President Trump said Sunday his administration is focused on preventing a caravan of at least 5,000 Central American migrants heading north in Mexico from reaching the US border. He vowed that if the migrants have not been registered as asylum seekers, they would be turned away at the border.

"Full efforts are being made to stop the onslaught of illegal aliens from crossing our Souther (sic) Border. People have to apply for asylum in Mexico first, and if they fail to do that, the U.S. will turn them away. The courts are asking the U.S. to do things that are not doable!" Trump tweeted Sunday.

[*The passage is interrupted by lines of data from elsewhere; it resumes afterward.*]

DFT results

At the LAK on r2SCAN geometries level, an O atom (neighbours In at 2.11 Å (which has 5 O), In at 2.26 Å (5 O), In at 2.26 Å (5 O), In at 2.62 Å (6 O); 2.75 Å from the defect) at an O vacancy (charge 0; the missing O was bonded to 3 In; nearest metals In at 1.5 Å, In at 2.0 Å, In at 2.3 Å, In at 3.4 Å and In at 3.6 Å) in amorphous In2O3 (remark: such values missed their lab check; a learned potential made the glass; it may ionize in a larger cell) shows a quadrupole coupling C_Q of ¹⁷O of -3.64 MHz and a field-gradient asymmetry η of 0.64.
At the HSE06 on r2SCAN geometries level, an O atom (bonded to 2 In and 1 Zn at 2.00 to 2.09 Å) in low-density a-InGaZnO4 model with ρ = 4.75 g·cm⁻³ (no defects, quench #6) (remark: such values missed their lab check; a learned potential made the glass) shows a quadrupole coupling C_Q of ¹⁷O of 4.97 MHz.
At the r2SCAN+rVV10 level, a free-standing (110) slab of tetragonal (P42/nmc) Hf0.5Zr0.5O2 with 6 cation layers (indexed using lattice parameters 3.6, 3.6 and 5.2 Å, Hf planes alternating with Zr planes, 1 O-to-NH exchange(s) per 26 Å² on each of the two surfaces) (remark: not checked against measurements; it may have no barrier to the lower form; sensitive to the arrangement of H; only metastable) shows a magnitude of the difference between its faces' vacuum levels of 0.01 eV and a change in ionisation energy from the bare film (from the bulk band edge, mean of both faces) of -1.15 eV.
At the rev-vdW-DF2 level, CH3CCH on Si-terminated NiSi2(111) shows a zero-point energy change on adsorption of 0.08 eV, a net Bader charge on the adsorbate of -1.38 e, a work function change on adsorption (one adsorbate per 1.15 nm²) of -0.38 eV and a highest harmonic wavenumber of the adsorbate of 2995 cm-1.
At the r²SCAN level, iridium (Fm-3m) (pure shear stress on the (001) plane in the [100] direction) (remark: past the first instability in r2SCAN) shows a true shear stress (at 12.2% shear strain) of 26.4 GPa, a true shear stress (at 14% shear strain) of 26.8 GPa, a true shear stress (at 15.8% shear strain) of 26.1 GPa and a true shear stress (at 17.5% shear strain) of 24.2 GPa.
According to GGA-PBEsol, TiO2:N,H (rutile, 1 N_O + 1 H_i in 16 f.u.) (lowest-energy arrangement identified, zero stress, space group Cm (No. 8), axes of the ideal rutile cell with a ≤ b) (remark: the same calculation in PBEsol on the r2SCAN+rVV10 structure missed its lab check; the rutile cell can't hold a distortion that may lower it) has an optical permittivity along a of 7.27, an optical permittivity along b of 7.33 and an optical permittivity along c of 8.74.
At the optB88-vdW//rev-vdW-DF2 level, the reaction Rh(acac)(cod)* → Rh(cod)* + acac* on Rh(211) (acac: acetylacetonate, cod: 1,5-cyclooctadiene) (remark: the same calculation in rev-vdW-DF2 missed its lab check; DFT didn't follow the whole path) shows an activation barrier from the adsorbed reactant of 0.29 eV and an energy of the transition state relative to the gas-phase reactant of -2.72 eV.
According to B2GP-PLYP-D3(BJ)//ωB97X-D3(BJ), the gas-phase dissociation Rh(CO)2(NO) → Rh(CO)(NO) + CO (remark: not checked against measurements) has a bond dissociation energy at 0 K of 1.03 eV.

Trump blamed the situation on the opposition party for not supporting tougher anti-immigration measures. "The Caravans are a disgrace to the Democrat Party. Change the immigration laws NOW!"

Homeland Security Secretary Kirstjen Nielsen said in a statement Sunday that the U.S. was "closely monitoring the situation" and that her agency would work with its partners in the region to "investigate and prosecute to the fullest extent of the law" anyone seeking to "encourage and profit from irregular migration." The statement noted that transnational criminal groups often prey on such migrants.

Thousands of Central American migrants, primarily from Honduras and Guatemala, pressed north through Mexico toward the U.S. border on Sunday. Mexican President Enrique Nieto has said throughout the past week that his country would seek to register the migrants and process requests for asylum. Mexico’s Interior Department said it had received just 640 refugee requests by Hondurans in the caravan.

[More: Caravan migrants in limbo as UN, Mexico negotiate]

Many of the migrants have said they gave up trying to use the legal process to enter Mexico because the process was too slow. A big group of migrants who grew impatient burst through a Guatemalan border fence and worked their way around a border gate and crossed into Mexico on Friday. The caravan has been shadowed by Mexican authorities, but have so far not been stopped.